What is being asked :: Report each line of the material below where the word "electronic" can be found.

Data for this task ::
formula & symmetry & system & functional & mean atomic volume [Å3/atom] \\
\hline
PtSSe & P3m1 & +3% biaxial strain in the (0001) plane & r2SCAN+rVV10 & 20 \\
HfZr7 & Immm & - & r2SCAN & 23 \\
Ge1 Mn2 & P63/mmc, #194 & - & PBEsol & 12 \\
Nb1 Si2 Ti3 & Fmm2, #42 & - & PBEsol & 15 \\
Pd2 Y1 Zn3 & P6/mmm, #191 & - & r2SCAN+rVV10 & 17 \\
TiAl3-type Pd3In & - & -1.5% uniaxial strain along [100] & PBEsol & 16 \\
Se1 Sn3 Te2 & C2/c, #15 & -1.6% biaxial strain in the (001) plane & SOGGA & 28 \\
Au5 Co4 & I4/mmm, #139 & spins ferromagnetic & PBEsol & 14 \\
Al3 O14 Sb1 Si2 Sr3 & P321, #150 & -0.75% biaxial strain in the (0001) plane & HSE06 & 13 \\
NbVRu3Sn2 & R3m & - & PBEsol & 17 \\
Cu1 In5 & P4/mmm, #123 & - & PBEsol & 23 \\
CoPd & Pmma & - & LDA & 12 \\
When ordered Ta0.25Nb0.75N [No. 166] (under 1.5 GPa) is calculated with PET-OMat-S (machine-learned potential), the average volume per atom is 11.0 Å3/atom. When Al1 Ga5 Sb6 [No. 21] (-4.5% (001) biaxial strain) is calculated with PET-MAD-S 1.6 (machine-learned potential), the average volume per atom is 27.6 Å3/atom. We ran LDA on ordered ZnS0.5Se0.5 [No. 156] and found that its cell length a is 3.839 Å, its c-axis lattice parameter is 6.317 Å, its mass density is 4.981 g/cc, its average nearest-neighbor distance is 2.327 Å, its shortest S–neighbor distance in the first coordination shell is 2.297 Å and its first-shell S bond distance (max.) is 2.329 Å. When 1T-TiTe2 [No. 164] (uniaxial strain ε = +1.2% along [1-100]) is calculated with PBE+D3(BJ), the mean lateral strain ε_lat is -0.289 %. When ordered Ge0.5Si0.5O2 [No. 216] is calculated with PBEsol, the electron band mass is 0.49 m0. When ordered Si0.5Ge0.5 [No. 11] (+1% (001) biaxial strain) is calculated with PBEsol, the hole effective mass (harmonic mean over directions) is 0.140 m0, the E_strain is 2.425 meV atom⁻¹ and the average in-plane normal stress (+ tensile, − compressive) is 1.802 GPa. When Hf1 Nb2 Si8 V1 [No. 44] is calculated with MACE-MPA-0 (machine-learned potential), the average volume per atom is 14.8 Å3/atom. We ran PBEsol on ordered ZrSi0.75Ge0.25 [No. 10] (remark: doubtful: it includes the strain energy of another functional's geometry) and found that its enthalpy of formation is -0.65 eV per atom. We ran PBE on Ti2NbVO8 [C2/m] (at 6 GPa) and found that its net magnetic moment μ is 0.17 Bohr magnetons per atom. We ran PBEsol on PbHfO3 [I4/m] and found that its hole effective mass (harmonic mean over directions) is 1.218 m0. We ran PBE0 on As2 Mg3 [No. 224] (+0.8% (001) biaxial strain) and found that its calculated minimum direct band gap is 2.178 eV. In experiments on unstrained As2 Mg3 (cubic, Ia-3), the band gap is 2.6 eV. We ran PBE+D3(BJ) on ordered FeTa2S2.5Se2.5 [No. 8] (ferromagnetically ordered) and found that its net magnetic moment μ is 0.10 Bohr magnetons per atom. When Ga1 Ir3 [No. 221] is calculated with rev-vdW-DF2, the enthalpy of formation is 0.02 eV per atom. When CsCdBr3 [P63/mmc] is calculated with r2SCAN+D3(BJ), the calculated minimum direct band gap is 3.522 eV. In the lab, it shows an optical gap of 4.1 eV (experimental value quoted from earlier work). We ran PBE+U on Nb2 O8 Pb3 [No. 5] and found that its hole effective mass (harmonic mean over directions) is 1.152 m0. When Ag1 La1 O6 V2 [No. 123] (under 8 GPa) is calculated with optB88-vdW (remark: doubtful), the spin polarization near the Fermi level is 15.78 %. When CaMgNH [I-4m2] is calculated with r2SCAN, the enthalpy of formation is -0.74 eV per atom. We ran MACE-MPA-0 (machine-learned potential) on InGa6Sb7 [Imm2] and found that its average volume per atom is 30.7 Å3/atom. We ran PET-MAD-S 1.6+D3(BJ) (machine-learned potential) on Br2Cl3F3 [Cm] and found that its lowest ω_opt(Γ) (< 0 if imaginary) is 53.07 cm^-1. We ran PBE0@PBE on cubic BAs [F-43m] and found that its calculated minimum direct band gap is 4.724 eV. In the lab, it shows a smallest direct gap of 4.12 eV (zinc blende, 300 K, spectroscopic ellipsometry). When rutile-type SiO2 is calculated with revPBE, the enthalpy of formation is -2.41 eV per atom. When SiO2 (P42/mnm) is measured, the formation enthalpy is -874.4 kJ/mol (stishovite, 298 K). When CsCl-type MnRh is calculated with r2SCAN+rVV10, the average volume per atom is 13.7 Å3/atom. Experimentally, it has a volume of 14.20 Å³/atom (diffraction). When Cr1 Fe1 O4 Sr1 [No. 36] is calculated with PBE+U, the net magnetic moment μ is 0.00 Bohr magnetons per atom. We ran PBEsol on Hf2Ti2VN5 [C2/m] (+2% biaxial strain in the (001) plane) and found that its average volume per atom is 10.4 Å3/atom.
Computed values

We ran r2SCAN on Na$_{3}$BN$_{2}$ (P2$_{1}$/c, monoclinic) and found that its bulk modulus is 51 GPa.
When ordered Ta$_{0.5}$Nb$_{0.5}$B (Amm2, orthorhombic) is calculated with r2SCAN, the bulk modulus is 287 GPa.
We ran r²SCAN+U on Cu$_{5}$PdGe$_{5}$O$_{14}$(CO$_{4}$) (P1, triclinic) and found that its bulk modulus is 69 GPa.
We ran r2SCAN on Ni$_{5}$CuZn$_{2}$N (P4/mmm, tetragonal) and found that its bulk modulus is 196 GPa.
We ran r²SCAN+rVV10 on Sr3BeO4 (Pnma) and found that its bulk modulus is 99 GPa.
We ran r2SCAN on Li$_{11}$Mg$_{2}$Ga$_{5}$Al$_{6}$O$_{24}$ (C2/m, monoclinic) and found that its bulk modulus is 151 GPa.
We ran r²SCAN+rVV10 on K$_{5}$As$_{4}$ (P$\bar{1}$, triclinic) and found that its bulk modulus is 14 GPa.
We ran r²SCAN+rVV10 on LiCuCdSiSe$_{4}$ (I$\bar{4}$, tetragonal) and found that its bulk modulus is 54 GPa.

Simulation summary

[DFT-PBEsol] Y2ScInN4 (R3m): θ_D from elastic constants = 583.6 K
[DFT-r2SCAN] intermetallic Ag3Cu3Sn2 (Pmm2), +2% equibiaxial strain in (001), other strain components zero: mean NN distance = 2.774 Å, shortest Sn nearest-neighbour distance = 2.797 Å, longest Sn bond length in the first coordination shell = 3.142 Å
[DFT-PBEsol] InGaPSb (Pmm2): minimum optical phonon frequency ω_min at the Γ point (imaginary modes negative) = 50.70 1/cm
[DFT-PBEsol] Fe2CoNi (P4mm): density of electronic states g(E) within roughly 0.4 eV on either side of the Fermi level = 1.076 states/eV per atom, degree of spin polarisation around E_F = -66.65 %, largest single-site spin moment (m_max) = 2.695 μ_B
[HSEsol] InGaAl3As5 (R3m), +0.75% biaxial strain in the (0001) plane: computed minimum direct energy gap = 0.990 eV
[revPBE+D3] CdPTe3 (C2/m) (remark: doubtful: it includes the strain energy of another functional's geometry): E_form = -0.09 eV atom⁻¹
[DFT-PBEsol] Ni3O4 (Fd-3m), +2% biaxial strain in the (001) plane: volume per atom = 9.3 Å³/atom
[DFT (LDA)] ZrTi3O8 (zirconium titanium oxide) (P2/m): minimum optical phonon frequency ω_min at the Γ point (imaginary modes negative) = -39.74 1/cm, orientationally averaged electronic relative permittivity ε_r,∞ = 7.251, direction-averaged n(0) = 2.693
Calculated properties

Within DFT-PBEsol, CuGaBTe4 (I-4, #82) (remark: doubtful: it includes the strain energy of another functional's geometry) is found to have a formation enthalpy of 0.02 eV atom⁻¹.
Ge3Si3N8 (R3, #146) was studied in RPBE (remark: doubtful: it includes the strain energy of another functional's geometry), where its formation enthalpy equals -0.30 eV atom⁻¹.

| Formula | Symmetry | Method | Remark | E_mix (ref. Sr₂PbTiO₆ and Ca₂PbTiO₆, both I4/m) [meV atom⁻¹] |
|---|---|---|---|---|
| ordered Sr₀.₅Ca₁.₅PbTiO₆ | P-4, no. 81 | MACE-MPA-0 (machine-learned potential) | doubtful: the cell and its end members may not have kept one structure | 0.932 |
| SrCaPbTiO₆ | I-4, no. 82 | DFT (PBEsol) | doubtful: the cell and its end members may not have kept one structure | -0.852 |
Calculated properties

At the r²SCAN+SOC level, AlZn (space group Cm) shows a calculated band gap of 0.00 eV.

Calculated properties

| Compound | Space group | Functional | Remark | Calculated energy gap [eV] | experimental value |
|---|---|---|---|---|---|
| ZnLi₂SiSe₄ | I4̄ | r2SCANh | - | 3.89 | - |
| LiNbO3-type magnesium titanate | R3c | DD-RSH-CAM | - | 6.45 | MgTiO3 (geikielite, R-3): band gap 3.7 eV |
| lithium magnesium germanate | Pmn2₁ | r2SCAN | - | 4.64 | band gap 5.47 eV (orthorhombic Pmn2_1, powder, 300 K, diffuse reflectance spectroscopy) |
| US₂O₉ | P1̄ | DD-r2SCANH with spin-orbit coupling | - | 6.76 | - |
| ScY₃O₆ | R3̄ | HSE06 | - | 6.22 | - |
| CaFe3O5 | Cmcm | HSE06 | - | 0.49 | - |
| Al₂BiLaO₆ | Imm2 | DD-r2SCANH with spin-orbit coupling | - | 4.87 | - |
| BiScTe3 | R3m | HSE06 | without spin-orbit coupling | 1.29 | - |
Simulation summary

TASK gives SnSiO₄ (space group Cmmm) a hole mass (harmonic mean over directions) of 1.398 m_e. DFT (PBEsol) predicts that the (010) NiPtSi₂ surface (space group Pmc2₁) (5.8 Å thick film) has a surface energy of 2.29 J/m2. CHGNet 0.3.0 (machine-learned potential) predicts that orthorhombic PtSi has a volume of 15.6 Å³/atom. Experiment gives PtSi (Pnma) a volume of 14.95 Å³/atom (diffraction). PBE+D3(BJ) predicts that ZrBr₄ (space group P2/c) has a mean distance from Br to its nearest neighbour of 2.570 Å. rigid-ion Morse (force field) predicts that MgGeO3 (space group R32) has a volume of 9.8 Å³/atom. When MgGeO3 (C2/c) is measured, the volume is 10.88 Å³/atom (293 K, diffraction). LAK predicts that a Br atom occupying a S lattice site in WNbS₂Se₂ (space group P6̄m2) (substitution level 1/8) has a density of states within about 0.4 eV of the Fermi level of 0.415 states/eV per atom. revTPSS gives a Co atom occupying a Ni lattice site in pyrite-type NiS₂ (space group Pa3̄) (substitution level 1/8) (remark: doubtful: it includes the strain energy of another functional's geometry) a substitution energy of -0.35 eV. DFT-LDA gives RuMoSr₂Ba₂O₈ (space group Amm2) a theoretical gap between filled and empty levels of 0.119 eV. r2SCAN meta-GGA gives Al₃ScC₃ (space group P6₃/mmc) a theoretical widest gap near the Fermi level of 0.269 eV and a theoretical gap between filled and empty levels of 0.269 eV. DFT (PBE) predicts that a neutral Ti-on-Si antisite defect in Ti₂SiGe (space group Pmmm) (supercell of 32 atoms) has a mean outward shift of the defect site's first shell of neighbours of -0.008 Å and a largest shift of a host atom of 0.173 Å. DFT-LDA gives Al2SeS (space group P3m1) a formation energy of -0.81 eV/atom. DFT (PBEsol) predicts that the (101̄0) Ti₂Zr surface (space group P6/mmm) (12.1 Å thick film) has a surface energy of 2.23 J/m2.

Result below ::
[DFT-PBEsol] Fe2CoNi (P4mm): density of electronic states g(E) within roughly 0.4 eV on either side of the Fermi level = 1.076 states/eV per atom, degree of spin polarisation around E_F = -66.65 %, largest single-site spin moment (m_max) = 2.695 μ_B
[DFT (LDA)] ZrTi3O8 (zirconium titanium oxide) (P2/m): minimum optical phonon frequency ω_min at the Γ point (imaginary modes negative) = -39.74 1/cm, orientationally averaged electronic relative permittivity ε_r,∞ = 7.251, direction-averaged n(0) = 2.693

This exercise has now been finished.